The answer must consist of the listing, reproduced exactly.

── Material provided ──

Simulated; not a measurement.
{"formula": "La10NiSi5", "space_group": "Fmm2", "property": "magnetic moments under pressure", "method": {"name": "r²SCAN, from cells of slightly less and more volume with the shape and atoms relaxed, at 0 K", "program": "dft", "known_error": "In our tests of r²SCAN on three strongly magnetic metals, the net moment's fall with pressure was within 12% of the measured one in two of them, but three times too small in YFe₂, and in 29 crystals whose d ln m/d ln V was 1 or more, another meta-GGA found no magnetic order in half, and typically differed by a factor of two in the rest."}, "notes": ["The remaining notes are on the crystal's structure and ground state.", "r²SCAN can give a metal moments that are too large, or that the real one lacks, and can choose the wrong order."], "caution": "Some of these results are doubtful; see the notes after them.", "values": {"log_moment_slope_with_log_volume": 3.45, "hydrostatic_bulk_modulus_GPa": 48.0}, "structure": {"cell": {"a": 11.001, "b": 14.44, "c": 11.345}, "sites": [["La", "8c", 0, 0.144, 0], ["La", "8c", 0, 0.1582, 0.34], ["La", "8d", 0.2127, 0, 0.447], ["La", "16e", 0.1745, 0.1447, 0.681], ["Ni", "4a", 0, 0, 0.583], ["Si", "4a", 0, 0, 0.7954], ["Si", "8b", 0.25, 0.25, 0.4279], ["Si", "8d", 0.1125, 0, 0.1785]], "relaxed_in": "r²SCAN", "starting_structure": "a guess, made by putting other elements into another crystal's structure, and relaxing or resizing it with learned potentials"}, "ground_state": {"method": "r²SCAN", "program": "dft", "energy_above_hull_meV_per_atom": 8, "magnetic_order": "antiferromagnetic"}, "notes_on_the_results": {"notes": ["With 2% less and more volume (steps of 0.02 in ln V), and the shape and atoms relaxed, in the same magnetic order, the pressure changes by +0.99 and −0.93 GPa, which is a bulk modulus of 48.0 GPa. Each 1% of volume changes a by 0.14%, b by 0.61% and c by 0.25%.", "The integral of the spin density's size, which is 0.22 μB per atom, changes by −7.08% when squeezed and by +6.71% when stretched, so d ln m/d ln V is 3.45.", "Its elastic constants didn't settle whether the structure is mechanically stable, and these results are for it with its symmetry kept."]}, "run_times": {"this_property": ["r²SCAN relaxation in a fixed cell, 6 runs (32 atoms, 128 k-points, spin-polarised): from 6.3 min (3 steps) to 29 min (5 steps) on 16 vCPUs, summing to 84 min."]}}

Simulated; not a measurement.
{"formula": "Na5Nd4Si4O16F", "space_group": "I-4", "property": "second-order optical susceptibility", "method": {"name": "r²SCAN perturbation theory to third order, for the electrons at low frequency with the ions held", "program": "Our DFT code, with our own scripts for the figures over directions", "known_error": "In our tests on 17 crystals with gaps over 1.5 eV in r²SCAN, a main entry was typically 15% from the one measured with infrared light and at worst 3 times it, in NaNO₂, and small entries were far rougher."}, "notes": ["The response has local fields but no excitons, and keeps r²SCAN's own gap, which is about 5.4 eV on its k-mesh, though a mesh can miss the band edges.", "d is half of χ⁽²⁾, in Voigt's notation with x, y and z along a, b and c. Symmetry, and Kleinman's at low frequency, gives the entries that aren't listed, and all change sign in the inverted crystal.", "A powder's d is Kurtz and Perry's root mean square over orientations, which ignores phase matching. The largest d is a size, without its sign.", "The tests that give the known error had no compound of Nd.", "The remaining notes are on the crystal's structure and ground state.", "Nd is calculated as trivalent, with its 4f electrons held in the core, so their moment and levels are left out. Its PAW file is pslibrary's, regenerated with an added f projector that was set by agreement with VASP.", "The gap in r²SCAN is usually too narrow, but the 4f levels that are left out, above all Pr's and Tb's, can really lie inside a wide gap, and make the real one narrower still."], "structure": {"cell": {"a": 11.922, "c": 5.483}, "sites": [["Na", "2a", 0, 0, 0], ["Na", "8g", 0.0887, 0.3944, 0.4849], ["Nd", "8g", 0.1171, 0.8159, 0.4788], ["Si", "8g", 0.1016, 0.2476, 0.9905], ["O", "8g", 0.0362, 0.2155, 0.7396], ["O", "8g", 0.0464, 0.184, 0.2231], ["O", "8g", 0.106, 0.3835, 0.0293], ["O", "8g", 0.2021, 0.7697, 0.0532], ["F", "2b", 0, 0, 0.5]], "relaxed_in": "r²SCAN", "starting_structure": "a calculated one from the Materials Project"}, "values": {"powder_d_pm_per_V": 0.25, "largest_d_with_pump_and_harmonic_polarised_alike_pm_per_V": 0.34, "light_polarised_for_that_d": "at θ = 55° from z and φ = −1° from x", "d_pm_per_V": {"d31": -0.29, "d14": 0.01}, "refractive_indices_for_light_polarised": {"across c": 1.73, "along c": 1.741}, "miller_ratio_pm_per_V": 0.031}, "ground_state": {"method": "r²SCAN", "program": "our DFT code", "energy_above_hull_meV_per_atom": 0, "magnetic_order_without_4f_moments": "none"}, "notes_on_the_results": {"notes": ["Miller's ratio is the powder's d over the cube of the mean linear susceptibility. The run bounds its own numerical error at 0.01 pm/V in an entry of d."]}, "run_times": {"this_property": ["Our DFT code, r²SCAN DFPT Raman tensors and χ⁽²⁾ with their ground state (30 atoms, 3×3×3 k-mesh, 4×4×4 k-mesh for the field's response in a reduced basis): 9.0 min on 16 vCPUs (AMD EPYC)."]}}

───

Solution for this problem
Simulated; not a measurement.
{"formula": "La10NiSi5", "space_group": "Fmm2", "property": "magnetic moments under pressure", "method": {"name": "r²SCAN, from cells of slightly less and more volume with the shape and atoms relaxed, at 0 K", "program": "dft", "known_error": "In our tests of r²SCAN on three strongly magnetic metals, the net moment's fall with pressure was within 12% of the measured one in two of them, but three times too small in YFe₂, and in 29 crystals whose d ln m/d ln V was 1 or more, another meta-GGA found no magnetic order in half, and typically differed by a factor of two in the rest."}, "notes": ["The remaining notes are on the crystal's structure and ground state.", "r²SCAN can give a metal moments that are too large, or that the real one lacks, and can choose the wrong order."], "caution": "Some of these results are doubtful; see the notes after them.", "values": {"log_moment_slope_with_log_volume": 3.45, "hydrostatic_bulk_modulus_GPa": 48.0}, "structure": {"cell": {"a": 11.001, "b": 14.44, "c": 11.345}, "sites": [["La", "8c", 0, 0.144, 0], ["La", "8c", 0, 0.1582, 0.34], ["La", "8d", 0.2127, 0, 0.447], ["La", "16e", 0.1745, 0.1447, 0.681], ["Ni", "4a", 0, 0, 0.583], ["Si", "4a", 0, 0, 0.7954], ["Si", "8b", 0.25, 0.25, 0.4279], ["Si", "8d", 0.1125, 0, 0.1785]], "relaxed_in": "r²SCAN", "starting_structure": "a guess, made by putting other elements into another crystal's structure, and relaxing or resizing it with learned potentials"}, "ground_state": {"method": "r²SCAN", "program": "dft", "energy_above_hull_meV_per_atom": 8, "magnetic_order": "antiferromagnetic"}, "notes_on_the_results": {"notes": ["With 2% less and more volume (steps of 0.02 in ln V), and the shape and atoms relaxed, in the same magnetic order, the pressure changes by +0.99 and −0.93 GPa, which is a bulk modulus of 48.0 GPa. Each 1% of volume changes a by 0.14%, b by 0.61% and c by 0.25%.", "The integral of the spin density's size, which is 0.22 μB per atom, changes by −7.08% when squeezed and by +6.71% when stretched, so d ln m/d ln V is 3.45.", "Its elastic constants didn't settle whether the structure is mechanically stable, and these results are for it with its symmetry kept."]}, "run_times": {"this_property": ["r²SCAN relaxation in a fixed cell, 6 runs (32 atoms, 128 k-points, spin-polarised): from 6.3 min (3 steps) to 29 min (5 steps) on 16 vCPUs, summing to 84 min."]}}

Simulated; not a measurement.
{"formula": "Na5Nd4Si4O16F", "space_group": "I-4", "property": "second-order optical susceptibility", "method": {"name": "r²SCAN perturbation theory to third order, for the electrons at low frequency with the ions held", "program": "Our DFT code, with our own scripts for the figures over directions", "known_error": "In our tests on 17 crystals with gaps over 1.5 eV in r²SCAN, a main entry was typically 15% from the one measured with infrared light and at worst 3 times it, in NaNO₂, and small entries were far rougher."}, "notes": ["The response has local fields but no excitons, and keeps r²SCAN's own gap, which is about 5.4 eV on its k-mesh, though a mesh can miss the band edges.", "d is half of χ⁽²⁾, in Voigt's notation with x, y and z along a, b and c. Symmetry, and Kleinman's at low frequency, gives the entries that aren't listed, and all change sign in the inverted crystal.", "A powder's d is Kurtz and Perry's root mean square over orientations, which ignores phase matching. The largest d is a size, without its sign.", "The tests that give the known error had no compound of Nd.", "The remaining notes are on the crystal's structure and ground state.", "Nd is calculated as trivalent, with its 4f electrons held in the core, so their moment and levels are left out. Its PAW file is pslibrary's, regenerated with an added f projector that was set by agreement with VASP.", "The gap in r²SCAN is usually too narrow, but the 4f levels that are left out, above all Pr's and Tb's, can really lie inside a wide gap, and make the real one narrower still."], "structure": {"cell": {"a": 11.922, "c": 5.483}, "sites": [["Na", "2a", 0, 0, 0], ["Na", "8g", 0.0887, 0.3944, 0.4849], ["Nd", "8g", 0.1171, 0.8159, 0.4788], ["Si", "8g", 0.1016, 0.2476, 0.9905], ["O", "8g", 0.0362, 0.2155, 0.7396], ["O", "8g", 0.0464, 0.184, 0.2231], ["O", "8g", 0.106, 0.3835, 0.0293], ["O", "8g", 0.2021, 0.7697, 0.0532], ["F", "2b", 0, 0, 0.5]], "relaxed_in": "r²SCAN", "starting_structure": "a calculated one from the Materials Project"}, "values": {"powder_d_pm_per_V": 0.25, "largest_d_with_pump_and_harmonic_polarised_alike_pm_per_V": 0.34, "light_polarised_for_that_d": "at θ = 55° from z and φ = −1° from x", "d_pm_per_V": {"d31": -0.29, "d14": 0.01}, "refractive_indices_for_light_polarised": {"across c": 1.73, "along c": 1.741}, "miller_ratio_pm_per_V": 0.031}, "ground_state": {"method": "r²SCAN", "program": "our DFT code", "energy_above_hull_meV_per_atom": 0, "magnetic_order_without_4f_moments": "none"}, "notes_on_the_results": {"notes": ["Miller's ratio is the powder's d over the cube of the mean linear susceptibility. The run bounds its own numerical error at 0.01 pm/V in an entry of d."]}, "run_times": {"this_property": ["Our DFT code, r²SCAN DFPT Raman tensors and χ⁽²⁾ with their ground state (30 atoms, 3×3×3 k-mesh, 4×4×4 k-mesh for the field's response in a reduced basis): 9.0 min on 16 vCPUs (AMD EPYC)."]}}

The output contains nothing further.